Protests and Corruption Allegations Overshadow
BAE Systems AGM, Wednesday 5 May 2004

Photo-call: Tony Blair and the Dick Evans, Chairman of BAE Systems will be cavorting in a bed outside the AGM venue, The Queen Elizabeth II Conference Centre in London (opposite Westminster Abbey), under a banner reading 'Labour's Foreign Policy Starts Here' at 10.00 am on Wednesday 5 May

LONDON: BAE System's unethical influence on Government Policy [1] and allegations of institutional corruption are expected to top the agenda at the Annual General Meeting of BAE Systems, Europe's largest Arm's company [2], on Wednesday 5th May. Supporters of Campaign Against Arms Trade will demonstrate outside the meeting at 10.00 am and join other shareholders inside the meeting which starts at 10.30 a.m. at the Queen Elizabeth II Conference Centre (opposite Westminster Abbey).

The AGM comes at a time of BAE corruption allegations both at home and abroad involving Saudi Arabia, the Czech Republic, India and South Africa. Questions are expected from shareholder activists at the AGM around these and other issues.

Andrew Wood from Campaign Against Arms Trade said "Labour's foreign policy is being dictated by arms companies like BAE systems. It's time the tail stopped wagging the dog and Labour took control of its foreign policy.

One only has to consider the sale of BAE's Hawk fighter aircraft to India for example. It will do nothing to prevent conflict with Pakistan over Kashmir, quite the opposite.

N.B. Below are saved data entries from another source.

Simulation summary

NbTa4V (C2/m, #12) was studied in r2SCAN meta-GGA, where its energy of formation equals 0.0 eV/atom.
Within r²SCAN+U, Cu3FeO16P4 (Pm, #6) is found to have a calculated band gap of 0.1 eV.
Within r2SCAN meta-GGA, AgCrSe4Zr (Imma, #74) is found to have a shear modulus of 20.4 GPa, a Young's modulus of 55.6 GPa, a Poisson ratio of 0.36, a density of 5.66 g/cm³, a hydrostatic bulk modulus of 67.1 GPa and a universal anisotropy index of 0.72.
Within r2SCAN meta-GGA, Pt2Si2Sr (P4/nmm, #129) is found to have a bulk modulus of 125 GPa.
CrLi4O12SbW2 (P1, #1) was studied in r²SCAN+U, where its electrons per atom (filled shells, Cr 3d) equals 4.0, its band centre from the valence band top (filled shells, Cr 3d) equals -2.25 eV, its electrons per atom (filled shells, W 5d) equals 3.0, its band centre from the valence band top (filled shells, W 5d) equals -5.25 eV, its electrons per atom (filled shells, Sb 5s) equals 0.6 and its band centre from the valence band top (filled shells, Sb 5s) equals -9.56 eV.
Within r2SCAN meta-GGA, AgS2Sc (P-3m1, #164) is found to have a bulk modulus of 78 GPa.
Within r2SCAN meta-GGA, B4Os3Sc (Cmcm, #63) is found to have a resistivity times mean free path along worst axis of 330 ×10⁻¹⁶ Ω m².
Within r2SCAN meta-GGA, the 119Sn Mössbauer resonance in Pd2Sn4Y3 (C2/m, #12) is found to have a mean isomer shift against CaSnO3 or SnO2 of 1.84 mm/s.
Within r2SCAN meta-GGA, Y2CuSn2 (C2/m) is found to have a mean Bader basin volume (Y) of 17.8 Å³, a mean Bader basin volume (Cu) of 19.0 Å³ and a mean Bader basin volume (Sn) of 32.2 Å³.
Within r2SCAN meta-GGA, B6Ba7GeO18 (R-3, #148) is found to have a bulk modulus of 73 GPa.
Within r2SCAN meta-GGA, Al6Ga12Mo (R-3, #148) is found to have an interband ε2 (0.5 eV) of 143, an interband ε2 (0.75 eV) of 90, an interband ε2 (1 eV) of 66, an interband ε2 (1.25 eV) of 51, an interband ε2 (1.5 eV) of 52 and an interband ε2 (2 eV) of 35.
Ca3Zn11 (Immm, #71) was studied in r2SCAN meta-GGA, where its bulk modulus equals 63 GPa.
Within r2SCAN meta-GGA, O7PSc3 (R3m, #160) is found to have an elastic constant (C11) of 144 GPa, an elastic constant (C12) of 97.6 GPa, an elastic constant (C13) of 121 GPa, an elastic constant (C33) of 229 GPa, an elastic constant (C44) of 61.2 GPa and an elastic constant (C14) of -4.8 GPa.
Within r2SCAN meta-GGA, CrZn4 (I4/m, #87) is found to have a field gradient Vzz (Cr) of -0.70 ×10²¹ V/m², a field gradient's asymmetry (Cr) of 0.00, a quadrupole coupling size (Cr) of 2.55 MHz, a highest NQR line (Cr) of 1.27 MHz, a field gradient Vzz (Zn) of 1.96 ×10²¹ V/m² and a field gradient's asymmetry (Zn) of 0.67.
ScFeNiGe2 (I-4m2) was studied in r2SCAN meta-GGA, where its mean spins with what they induce (Fe) equals 2.83 μB.
Within HSE06 hybrid DFT, CeCu2Cl6 (R3) is found to have a calculated least direct gap of 1.75 eV, a calculated band gap with spin-orbit coupling of 1.52 eV and a calculated least direct gap with spin-orbit coupling of 1.54 eV.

First-principles data

Compound & Space group & experiment & Functional & Remark & Result \\
\hline
B2 cesium bromide & - & highest zone-centre phonon 76.39 cm⁻¹ (measured phonon dispersion) & PBE+D3 & without LO-TO splitting & top zone-centre optical mode 67 1/cm \\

The Government should impose an arms embargo rather than fanning the flames of conflict between these nuclear weapon states with arms sales." [3]

ENDS

CONTACT: 020 7281 0297

Editor's Notes
A briefing for journalists is available on request.
[1] The close relationship between Labour and the arms industry is examined by Ph D candidate Emma Mayhew from Bristol University in the short briefing 'Brothers in Arms' at http://www.naspir.org/members/emma_mayhew/brothers_in_arms.doc
[2] BAE Systems is Europe's largest arms company selling around £9.4 billion worth of arms each year.
[3] BAE's Hawk jets have been sold to Brunei, Indonesia, Kenya, Kuwait, Malaysia, Oman, Saudi Arabia, South Korea, UAE and Zimbabwe.